TEXT SECTION ▸
[tei-council] Feature request 1933198: 'precision'

Thu Apr 9 09:37:43 EDT 2009

A detailed response from Tim.

---------- Forwarded message ----------
Date: Thu, 09 Apr 2009 10:48:47 +0800
From: Tim Finney <tjf2n at virginia.edu>
To: David Sewell <dsewell at virginia.edu>
Cc: Markus Flatscher <markus.flatscher at gmail.com>
Subject: Re: More on dates, contd. (David: low priority)

David,

Thanks for telling me about this.

The proposal looks good but has a few rough edges.

Here is the proposal:

---

(1) Creation of a new element, <precision/> (empty element);

(2) element inherits global attributes and those from att.dimensions
(@min, @max, @atLeast, @atMost are the essential ones);

(3) Create a new attribute class (“att.qualifier” vel sim.) with the
attributes @degree, @locus, @target (currently defined ad hoc for
<certainty/>;

(4) define new attribute @stdDeviation for <precision/>, with datatype
numeric.

---

Here's what I think:

(1) is OK.

(2) Isn't @atLeast the same as @min and @atMost the same as @max? In my
view it is essential to have @assertedValue (or, better, @mostLikely) as
well so that you can give what you think is the most probable value
within an interval.

I would add @circa too, which can be used in place of @min and @max when
someone is encoding what has been given as an approximate quantity with
no mention of the range (i.e. interval) of possible values. I don't
think that @circa and @mostLikely are interchangable, but could live
with just @mostLikely.

See here for definitions of confidence interval and confidence level.
The most probable value is often but not always the central value within
the range defined by the interval:

http://www.stat.yale.edu/Courses/1997-98/101/confint.htm

You might also take a look at the section called "Confidence interval
for the simple matching distance" in chapter three of this:

http://alpha.reltech.org/tfinney/ATV/book/index.html

In humanities, our assertions are rarely based on a statistical
analysis. However, a person often has a reasonable idea of the upper and
lower limits of probable values and an idea of the most likely value
within the interval defined by these limits.

(3) OK, but I would prefer to use @conf (for confidence) rather than
@degree seeing that "confidence" is the conventional term in this
context. I would not be unhappy with @cert, but think that @conf is
better.

I think that the guidelines should give some guidance about what to use
for @conf in different situations. If you really do know what the
confidence level is then you could give it, e.g. 95%. (This necessarily
implies that you have done a statistical analysis.) If you haven't done
an analysis then you need to use forensic categories instead (e.g.

TASK BRIEF ▸
In the message about the proposed precision element, which attribute name does Tim Finney prefer to use instead of @degree?

EXTRACTED INFORMATION ▸
N -11.819 2.875 12.973
N -3.635 4.373 12.989
N -11.871 5.942 12.996
N -6.387 5.899 13.021
Al -2.708 -0.278 13.507
Al -8.2 -0.239 13.5
Al -5.431 1.294 13.504
Al -10.899 1.354 13.518
Al -2.719 2.804 13.461
Al -8.132 2.868 13.524
Al -10.916 4.411 13.511
Al -5.426 4.395 13.546
Al -8.182 5.94 13.494
Al -13.682 5.965 13.473
N -8.157 -0.201 15.384
N -2.689 -0.222 15.395
N -10.867 1.325 15.396
N -5.418 1.299 15.389
N -2.708 2.839 15.379
N -8.167 2.868 15.402
N -10.885 4.414 15.41
N -5.429 4.404 15.441
N -13.635 5.969 15.384
N -8.183 5.96 15.386
Al -6.355 -0.22 16.002
Al -0.889 -0.215 16
Al -9.079 1.33 16.015
Al -3.618 1.314 16.004
Al -11.815 2.865 15.985
Al -6.345 2.855 15.993
Al -9.088 4.417 16.003
Al -3.615 4.406 15.98
Al -11.822 5.963 15.971
Al -6.357 5.953 15.984
N -6.351 -0.206 17.886
N -0.89 -0.201 17.886
N -9.086 1.339 17.902
N -3.63 1.335 17.897
N -11.817 2.867 17.885
N -6.359 2.859 17.891
N -9.077 4.428 17.888
N -3.614 4.426 17.879
N -11.809 5.975 17.867
N -6.355 5.972 17.876
Al -8.152 -0.206 18.485
Al -2.693 -0.206 18.484
Al -10.89 1.332 18.507
Al -5.431 1.327 18.507
Al -8.164 2.887 18.496
Al -2.709 2.886 18.492
Al -10.895 4.422 18.461
Al -5.432 4.418 18.457
Al -13.609 5.974 18.481
Al -8.152 5.974 18.487

A periodic cell (Al40BMo71N40), relaxed in r2SCAN with the first 32 atoms held:
152
Lattice="-2.7286 7.7175 0 -10.9142 0 0 -1.0442 -0.6612 23.7837" pbc="T T T"
N -10.884 4.419 20.343
N -5.427 4.419 20.343
N -8.123 -0.19 20.369
N -2.667 -0.19 20.369
N -10.875 1.337 20.422
N -5.418 1.337 20.422
N -8.164 2.907 20.392
N -2.707 2.907 20.392
N -13.583 5.993 20.377
N -8.126 5.993 20.377
Al -9.059 1.349 21.027
Al -3.602 1.349 21.027
Al -11.819 2.879 21.017
Al -6.362 2.879 21.017
Al -9.093 4.477 21.002
Al -3.636 4.477 21.002
Al -11.752 5.965 21.004
Al -6.295 5.965 21.004
Al -11.789 -0.212 21.061
Al -6.333 -0.212 21.061
Mo -10.664 1.088 23.52
Mo -5.207 1.088 23.52
Mo -7.94 1.014 23.633
Mo -2.483 1.014 23.633
Mo -8.805 3.602 23.628
Mo -3.348 3.602 23.628
Mo -9.786 6.134 23.608
Mo -4.329 6.134 23.608
Mo -11.526 3.683 23.651
Mo -6.069 3.683 23.651
Mo -12.526 6.201 23.652
Mo -7.07 6.201 23.652
Mo -10.548 0.407 2.02
Mo -7.829 0.401 1.998
Mo -5.093 0.406 2.02
Mo -2.372 0.4 1.997
Mo -11.439 2.959 2.007
Mo -8.726 2.957 2.015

ANSWER SECTION ▸
@conf